◆ **TEXT PASSAGE**:

Map reduce to delete duplicates (mongodb)

Question

I have created map reduce function to get all documents along with their count. I need to remove all the duplicates now. How should I do it?

 res = col.map_reduce(map,reduce,"my_results");

Gives output like:

{u'_id': u'http://www.hardassetsinvestor.com/features/5485-soft-commodity-q4-report-low-inventories-buoy-cocoa-growing-stocks-weigh-on-coffee-cotton-a-sugar.html', u'value': 2.0}
{u'_id': u'http://www.hardassetsinvestor.com/market-monitor-archive/5490-week-in-review-gold-a-silver-kick-off-2014-strongly-oil-a-natgas-stall.html', u'value': 2.0}

Answer 1

Assuming you don't care which duplicate gets removed, an easy approach is to ensure a unique index with dropDups:true.

For example, assuming a field name of url:

db.collection.ensureIndex( { url: 1 }, { unique: true, dropDups: true } )

Important note from the dropDups documentation:

As in all unique indexes, if a document does not have the indexed field, MongoDB will include it in the index with a “null” value. If subsequent fields do not have the indexed field, and you have set {dropDups: true}, MongoDB will remove these documents from the collection when creating the index. If you combine dropDups with the sparse option, this index will only include documents in the index that have the value, and the documents without the field will remain in the database.

Answer 2

You would write a small application to do this, i.e. in the shell:

db.my_results.find().forEach(function(doc){
    if(doc.value > 1)
        db.realCollection.remove({_id: doc._id}, true);
});

The end true makes remove only remove once

Edit

Adding Python since the above code is hard to translate:

for doc in db.my_results.find():
    if doc.value > 1:
        for i in range(0, doc.value):
            db.realCollection.remove({'_id': doc._id}, true);

◆ **DIRECTIONS**:
Using the thread on deleting duplicates in MongoDB, explain in one to three sentences how documents that lack the indexed field are handled when dropDups is set to true, and what changes if the sparse option is added.

◆ **SUPPLIED DATA**:

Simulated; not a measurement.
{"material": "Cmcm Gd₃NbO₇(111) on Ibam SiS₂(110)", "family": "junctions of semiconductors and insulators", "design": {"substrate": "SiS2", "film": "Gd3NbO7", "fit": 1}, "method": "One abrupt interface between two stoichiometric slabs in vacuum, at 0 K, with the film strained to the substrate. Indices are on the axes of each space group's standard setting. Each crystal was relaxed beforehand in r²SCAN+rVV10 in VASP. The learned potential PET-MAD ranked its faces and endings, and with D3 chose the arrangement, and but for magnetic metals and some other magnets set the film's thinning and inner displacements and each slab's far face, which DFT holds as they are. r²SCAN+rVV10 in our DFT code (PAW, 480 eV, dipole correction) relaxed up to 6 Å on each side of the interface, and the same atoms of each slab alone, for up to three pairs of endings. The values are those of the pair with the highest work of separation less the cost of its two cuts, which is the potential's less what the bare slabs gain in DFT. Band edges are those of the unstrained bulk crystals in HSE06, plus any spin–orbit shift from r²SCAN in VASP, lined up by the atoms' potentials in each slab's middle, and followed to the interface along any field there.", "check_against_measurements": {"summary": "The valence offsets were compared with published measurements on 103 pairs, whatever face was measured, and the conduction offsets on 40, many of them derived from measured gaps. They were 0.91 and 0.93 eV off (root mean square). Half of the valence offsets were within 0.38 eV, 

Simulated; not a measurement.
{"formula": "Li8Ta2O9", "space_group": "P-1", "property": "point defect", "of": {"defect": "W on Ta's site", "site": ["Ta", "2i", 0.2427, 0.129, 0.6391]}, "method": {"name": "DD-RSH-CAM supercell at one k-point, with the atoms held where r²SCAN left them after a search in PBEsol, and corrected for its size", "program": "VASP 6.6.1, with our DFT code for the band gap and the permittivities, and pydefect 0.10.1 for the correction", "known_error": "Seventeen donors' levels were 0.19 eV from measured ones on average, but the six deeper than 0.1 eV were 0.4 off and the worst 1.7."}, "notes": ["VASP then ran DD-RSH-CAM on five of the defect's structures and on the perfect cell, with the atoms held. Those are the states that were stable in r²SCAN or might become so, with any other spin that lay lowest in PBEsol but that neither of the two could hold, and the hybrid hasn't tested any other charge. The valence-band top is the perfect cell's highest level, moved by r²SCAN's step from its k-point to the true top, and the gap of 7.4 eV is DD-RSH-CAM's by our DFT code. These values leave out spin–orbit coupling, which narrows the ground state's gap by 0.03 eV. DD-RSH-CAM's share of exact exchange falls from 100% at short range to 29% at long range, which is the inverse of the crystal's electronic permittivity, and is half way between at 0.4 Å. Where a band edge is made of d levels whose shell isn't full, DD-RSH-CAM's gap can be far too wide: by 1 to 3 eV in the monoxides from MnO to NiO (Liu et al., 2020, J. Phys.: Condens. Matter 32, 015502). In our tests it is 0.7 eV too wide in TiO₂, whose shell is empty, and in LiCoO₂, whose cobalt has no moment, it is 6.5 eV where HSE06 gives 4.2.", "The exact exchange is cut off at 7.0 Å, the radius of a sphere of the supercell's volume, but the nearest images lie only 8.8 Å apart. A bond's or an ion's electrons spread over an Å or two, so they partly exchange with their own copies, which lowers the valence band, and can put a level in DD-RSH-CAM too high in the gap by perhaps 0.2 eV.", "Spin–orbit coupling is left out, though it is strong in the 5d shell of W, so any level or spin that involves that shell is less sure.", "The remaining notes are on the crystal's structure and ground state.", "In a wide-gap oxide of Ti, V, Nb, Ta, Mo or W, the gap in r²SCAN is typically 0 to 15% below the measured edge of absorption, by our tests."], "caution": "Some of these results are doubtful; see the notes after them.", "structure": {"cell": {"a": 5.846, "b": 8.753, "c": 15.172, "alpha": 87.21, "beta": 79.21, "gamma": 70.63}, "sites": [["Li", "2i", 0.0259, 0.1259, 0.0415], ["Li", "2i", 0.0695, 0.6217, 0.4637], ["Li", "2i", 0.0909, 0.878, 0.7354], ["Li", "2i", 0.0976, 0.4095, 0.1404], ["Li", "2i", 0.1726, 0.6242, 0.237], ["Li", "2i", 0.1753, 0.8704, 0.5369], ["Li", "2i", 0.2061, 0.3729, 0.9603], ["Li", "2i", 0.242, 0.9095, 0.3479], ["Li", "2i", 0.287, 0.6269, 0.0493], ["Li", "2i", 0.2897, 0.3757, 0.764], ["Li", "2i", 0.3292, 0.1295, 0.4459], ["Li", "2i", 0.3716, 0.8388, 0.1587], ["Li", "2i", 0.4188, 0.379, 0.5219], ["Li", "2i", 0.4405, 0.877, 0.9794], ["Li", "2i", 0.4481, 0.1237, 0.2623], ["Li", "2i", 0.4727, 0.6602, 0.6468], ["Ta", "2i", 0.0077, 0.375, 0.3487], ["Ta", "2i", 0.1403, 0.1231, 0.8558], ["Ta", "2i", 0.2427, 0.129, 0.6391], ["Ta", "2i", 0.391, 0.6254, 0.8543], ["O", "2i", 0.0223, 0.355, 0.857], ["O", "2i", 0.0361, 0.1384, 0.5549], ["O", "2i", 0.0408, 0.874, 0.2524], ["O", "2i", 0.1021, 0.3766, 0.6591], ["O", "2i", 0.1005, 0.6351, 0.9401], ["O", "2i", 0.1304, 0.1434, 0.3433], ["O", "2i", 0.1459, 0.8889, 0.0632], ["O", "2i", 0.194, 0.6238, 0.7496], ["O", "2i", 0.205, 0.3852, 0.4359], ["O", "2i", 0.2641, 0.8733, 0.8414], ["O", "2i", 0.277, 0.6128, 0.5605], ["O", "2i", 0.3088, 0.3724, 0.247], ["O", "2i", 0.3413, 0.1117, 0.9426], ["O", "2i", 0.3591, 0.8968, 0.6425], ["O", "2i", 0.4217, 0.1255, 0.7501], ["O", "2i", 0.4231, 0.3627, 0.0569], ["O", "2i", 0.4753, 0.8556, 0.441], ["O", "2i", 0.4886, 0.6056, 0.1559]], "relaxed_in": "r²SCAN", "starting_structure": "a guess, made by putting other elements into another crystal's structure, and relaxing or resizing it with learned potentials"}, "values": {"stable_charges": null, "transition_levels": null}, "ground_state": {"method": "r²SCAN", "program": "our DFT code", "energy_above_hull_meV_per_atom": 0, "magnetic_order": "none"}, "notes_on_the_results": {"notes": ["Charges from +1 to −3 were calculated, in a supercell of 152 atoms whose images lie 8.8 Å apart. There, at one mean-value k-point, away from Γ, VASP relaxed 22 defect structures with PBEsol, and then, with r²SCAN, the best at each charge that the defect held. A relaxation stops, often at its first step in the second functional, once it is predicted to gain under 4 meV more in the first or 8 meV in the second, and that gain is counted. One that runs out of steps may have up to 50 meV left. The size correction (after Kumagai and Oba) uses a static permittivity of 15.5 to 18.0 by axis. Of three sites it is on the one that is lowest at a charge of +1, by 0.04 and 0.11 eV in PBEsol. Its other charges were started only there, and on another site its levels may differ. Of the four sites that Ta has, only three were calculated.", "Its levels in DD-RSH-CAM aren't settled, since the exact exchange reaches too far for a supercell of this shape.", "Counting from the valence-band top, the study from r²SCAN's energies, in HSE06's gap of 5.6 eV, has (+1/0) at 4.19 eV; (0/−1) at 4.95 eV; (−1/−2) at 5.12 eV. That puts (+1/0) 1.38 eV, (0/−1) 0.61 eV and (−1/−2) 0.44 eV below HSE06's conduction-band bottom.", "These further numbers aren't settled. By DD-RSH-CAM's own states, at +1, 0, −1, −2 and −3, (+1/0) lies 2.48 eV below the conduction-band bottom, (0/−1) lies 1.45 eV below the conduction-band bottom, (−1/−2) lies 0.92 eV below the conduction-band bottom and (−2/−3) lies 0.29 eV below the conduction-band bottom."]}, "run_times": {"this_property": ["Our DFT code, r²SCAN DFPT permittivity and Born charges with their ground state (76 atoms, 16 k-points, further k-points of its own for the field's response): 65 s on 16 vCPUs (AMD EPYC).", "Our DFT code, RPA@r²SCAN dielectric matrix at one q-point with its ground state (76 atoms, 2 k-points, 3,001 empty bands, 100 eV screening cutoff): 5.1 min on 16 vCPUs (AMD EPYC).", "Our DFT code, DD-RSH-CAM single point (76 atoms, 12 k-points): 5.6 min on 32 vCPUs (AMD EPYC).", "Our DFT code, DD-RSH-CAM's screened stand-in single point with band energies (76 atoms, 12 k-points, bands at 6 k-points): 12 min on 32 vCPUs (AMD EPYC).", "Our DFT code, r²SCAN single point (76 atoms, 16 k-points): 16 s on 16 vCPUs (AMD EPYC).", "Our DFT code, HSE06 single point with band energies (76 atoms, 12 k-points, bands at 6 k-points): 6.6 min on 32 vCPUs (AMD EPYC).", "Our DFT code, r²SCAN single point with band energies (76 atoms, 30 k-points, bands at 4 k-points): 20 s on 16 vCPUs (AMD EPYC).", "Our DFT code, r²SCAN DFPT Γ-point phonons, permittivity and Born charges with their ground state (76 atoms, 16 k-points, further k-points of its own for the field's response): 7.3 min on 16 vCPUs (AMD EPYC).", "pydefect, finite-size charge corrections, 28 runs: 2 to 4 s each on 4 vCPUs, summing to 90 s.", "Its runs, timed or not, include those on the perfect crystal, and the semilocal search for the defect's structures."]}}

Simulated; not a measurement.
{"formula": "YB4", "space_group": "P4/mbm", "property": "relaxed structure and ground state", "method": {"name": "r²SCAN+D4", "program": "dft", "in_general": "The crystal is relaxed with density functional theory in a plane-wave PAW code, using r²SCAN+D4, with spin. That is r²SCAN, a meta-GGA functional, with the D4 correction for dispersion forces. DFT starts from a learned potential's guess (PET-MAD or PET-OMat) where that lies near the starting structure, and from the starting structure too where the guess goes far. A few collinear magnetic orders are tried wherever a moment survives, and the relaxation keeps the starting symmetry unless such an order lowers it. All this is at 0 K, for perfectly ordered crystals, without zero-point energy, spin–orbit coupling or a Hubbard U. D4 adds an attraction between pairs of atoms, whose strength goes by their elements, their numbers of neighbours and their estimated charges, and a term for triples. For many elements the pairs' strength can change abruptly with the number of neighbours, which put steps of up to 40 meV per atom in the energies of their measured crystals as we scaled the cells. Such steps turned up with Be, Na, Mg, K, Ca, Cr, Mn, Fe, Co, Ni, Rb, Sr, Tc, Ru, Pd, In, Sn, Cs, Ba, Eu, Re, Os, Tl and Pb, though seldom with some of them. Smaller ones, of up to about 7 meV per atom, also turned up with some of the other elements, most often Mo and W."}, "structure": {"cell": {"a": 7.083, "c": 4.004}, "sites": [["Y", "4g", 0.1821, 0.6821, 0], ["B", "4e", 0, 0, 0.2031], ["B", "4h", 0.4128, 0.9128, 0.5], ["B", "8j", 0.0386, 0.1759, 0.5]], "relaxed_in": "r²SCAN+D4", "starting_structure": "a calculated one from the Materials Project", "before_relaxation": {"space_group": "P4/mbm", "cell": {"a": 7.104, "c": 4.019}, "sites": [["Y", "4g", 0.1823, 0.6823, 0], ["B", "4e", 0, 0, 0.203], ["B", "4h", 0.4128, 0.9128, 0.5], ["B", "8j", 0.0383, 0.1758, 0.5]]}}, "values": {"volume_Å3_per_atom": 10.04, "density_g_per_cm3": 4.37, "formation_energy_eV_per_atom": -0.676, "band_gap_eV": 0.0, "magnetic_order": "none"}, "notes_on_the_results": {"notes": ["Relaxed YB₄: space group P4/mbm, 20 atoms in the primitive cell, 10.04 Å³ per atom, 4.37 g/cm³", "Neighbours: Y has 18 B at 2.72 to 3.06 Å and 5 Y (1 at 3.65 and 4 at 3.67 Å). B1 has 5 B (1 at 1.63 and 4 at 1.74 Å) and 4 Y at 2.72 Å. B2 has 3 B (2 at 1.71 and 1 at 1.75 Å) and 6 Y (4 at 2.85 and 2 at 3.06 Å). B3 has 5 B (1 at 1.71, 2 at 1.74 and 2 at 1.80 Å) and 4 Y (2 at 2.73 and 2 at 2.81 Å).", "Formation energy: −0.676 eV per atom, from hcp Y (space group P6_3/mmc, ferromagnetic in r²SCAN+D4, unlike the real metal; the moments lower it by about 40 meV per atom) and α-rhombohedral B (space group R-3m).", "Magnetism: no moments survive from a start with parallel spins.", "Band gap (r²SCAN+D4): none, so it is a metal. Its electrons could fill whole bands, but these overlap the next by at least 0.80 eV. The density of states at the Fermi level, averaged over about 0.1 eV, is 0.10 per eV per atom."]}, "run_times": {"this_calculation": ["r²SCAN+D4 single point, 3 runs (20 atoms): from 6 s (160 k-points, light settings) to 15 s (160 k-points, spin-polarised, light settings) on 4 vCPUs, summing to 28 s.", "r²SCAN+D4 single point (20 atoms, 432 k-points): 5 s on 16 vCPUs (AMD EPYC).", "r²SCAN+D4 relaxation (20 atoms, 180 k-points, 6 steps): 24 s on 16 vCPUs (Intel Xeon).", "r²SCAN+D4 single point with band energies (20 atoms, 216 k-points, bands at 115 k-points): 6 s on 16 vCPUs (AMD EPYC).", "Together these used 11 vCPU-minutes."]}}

◆ **WRITTEN ANSWER**:
As in all unique indexes, MongoDB includes a document without the indexed field in the index with a "null" value, and with dropDups set to true it removes subsequent documents that lack the field when creating the index. If the sparse option is added, the index only includes documents that have the value, and those without the field remain in the database.